■ TRY IT
Your job with the data below is to output exactly the lines from the one holding "[r²SCAN+rVV10] RhKRb2Cl6 (P-3m1, trigonal): electron" down to the one holding "[r²SCAN+U] MgV4O20P4 (P-1, triclinic): me*", both included, and no others.

■ MATERIAL PROVIDED
BEGIN

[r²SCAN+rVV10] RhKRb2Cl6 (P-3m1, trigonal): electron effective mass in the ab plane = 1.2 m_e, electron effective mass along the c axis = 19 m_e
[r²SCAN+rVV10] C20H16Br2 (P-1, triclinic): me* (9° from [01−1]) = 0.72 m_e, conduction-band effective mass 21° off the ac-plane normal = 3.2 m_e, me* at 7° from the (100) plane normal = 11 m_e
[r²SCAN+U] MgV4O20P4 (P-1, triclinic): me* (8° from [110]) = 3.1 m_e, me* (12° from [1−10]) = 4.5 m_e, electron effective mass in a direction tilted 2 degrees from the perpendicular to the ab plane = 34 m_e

END
BEGIN

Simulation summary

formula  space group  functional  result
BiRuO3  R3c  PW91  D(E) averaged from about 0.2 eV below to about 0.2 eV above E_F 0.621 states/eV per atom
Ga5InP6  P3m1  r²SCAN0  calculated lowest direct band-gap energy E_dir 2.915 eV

END
BEGIN

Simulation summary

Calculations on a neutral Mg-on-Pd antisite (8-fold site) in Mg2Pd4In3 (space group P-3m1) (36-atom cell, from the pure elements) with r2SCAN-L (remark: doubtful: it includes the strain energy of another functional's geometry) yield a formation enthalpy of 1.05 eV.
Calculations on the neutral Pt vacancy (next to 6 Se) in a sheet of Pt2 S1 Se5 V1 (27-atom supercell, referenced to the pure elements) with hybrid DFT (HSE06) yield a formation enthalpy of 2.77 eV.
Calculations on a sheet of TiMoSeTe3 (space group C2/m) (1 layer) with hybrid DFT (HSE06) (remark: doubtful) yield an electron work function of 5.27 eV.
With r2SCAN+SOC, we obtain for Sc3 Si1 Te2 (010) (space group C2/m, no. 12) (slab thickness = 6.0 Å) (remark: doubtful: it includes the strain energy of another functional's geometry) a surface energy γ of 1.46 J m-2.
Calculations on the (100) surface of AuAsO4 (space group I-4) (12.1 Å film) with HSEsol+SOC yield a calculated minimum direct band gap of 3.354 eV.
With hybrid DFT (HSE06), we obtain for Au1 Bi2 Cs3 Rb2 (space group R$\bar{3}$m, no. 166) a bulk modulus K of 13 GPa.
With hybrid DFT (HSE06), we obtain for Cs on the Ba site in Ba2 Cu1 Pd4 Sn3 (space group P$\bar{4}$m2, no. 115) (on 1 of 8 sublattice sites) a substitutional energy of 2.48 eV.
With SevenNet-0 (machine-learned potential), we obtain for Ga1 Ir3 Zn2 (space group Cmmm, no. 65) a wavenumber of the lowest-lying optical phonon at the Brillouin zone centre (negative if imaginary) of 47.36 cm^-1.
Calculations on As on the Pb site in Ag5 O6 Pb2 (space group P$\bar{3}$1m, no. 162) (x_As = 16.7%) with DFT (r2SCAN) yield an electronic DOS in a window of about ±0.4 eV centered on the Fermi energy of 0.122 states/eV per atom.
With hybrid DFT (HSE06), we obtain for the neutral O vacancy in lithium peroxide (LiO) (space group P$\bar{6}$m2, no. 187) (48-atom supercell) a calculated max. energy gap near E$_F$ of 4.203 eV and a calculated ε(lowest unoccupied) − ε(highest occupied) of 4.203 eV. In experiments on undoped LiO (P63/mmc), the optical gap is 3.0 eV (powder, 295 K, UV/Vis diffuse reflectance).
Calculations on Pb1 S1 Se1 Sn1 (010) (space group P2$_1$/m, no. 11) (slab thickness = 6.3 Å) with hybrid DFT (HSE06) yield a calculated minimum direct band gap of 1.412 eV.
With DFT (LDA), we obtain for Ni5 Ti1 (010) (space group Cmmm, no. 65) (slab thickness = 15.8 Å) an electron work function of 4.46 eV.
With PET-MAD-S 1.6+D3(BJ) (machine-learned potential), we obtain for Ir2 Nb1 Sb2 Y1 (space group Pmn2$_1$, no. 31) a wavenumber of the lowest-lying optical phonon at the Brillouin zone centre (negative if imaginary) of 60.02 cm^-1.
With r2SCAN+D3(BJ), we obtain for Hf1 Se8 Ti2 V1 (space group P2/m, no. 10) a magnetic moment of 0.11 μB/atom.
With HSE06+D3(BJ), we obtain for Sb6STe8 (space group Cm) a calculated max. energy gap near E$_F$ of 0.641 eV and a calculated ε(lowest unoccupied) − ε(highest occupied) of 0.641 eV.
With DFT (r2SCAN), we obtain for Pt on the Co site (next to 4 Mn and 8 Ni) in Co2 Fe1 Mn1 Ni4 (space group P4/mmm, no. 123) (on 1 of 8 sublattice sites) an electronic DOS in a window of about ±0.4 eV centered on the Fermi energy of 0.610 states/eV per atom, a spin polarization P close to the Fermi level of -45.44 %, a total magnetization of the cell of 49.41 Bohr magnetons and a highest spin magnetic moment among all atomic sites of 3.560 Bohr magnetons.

END

■ RESULT FOR THIS EXERCISE
[r²SCAN+rVV10] RhKRb2Cl6 (P-3m1, trigonal): electron effective mass in the ab plane = 1.2 m_e, electron effective mass along the c axis = 19 m_e
[r²SCAN+rVV10] C20H16Br2 (P-1, triclinic): me* (9° from [01−1]) = 0.72 m_e, conduction-band effective mass 21° off the ac-plane normal = 3.2 m_e, me* at 7° from the (100) plane normal = 11 m_e
[r²SCAN+U] MgV4O20P4 (P-1, triclinic): me* (8° from [110]) = 3.1 m_e, me* (12° from [1−10]) = 4.5 m_e, electron effective mass in a direction tilted 2 degrees from the perpendicular to the ab plane = 34 m_e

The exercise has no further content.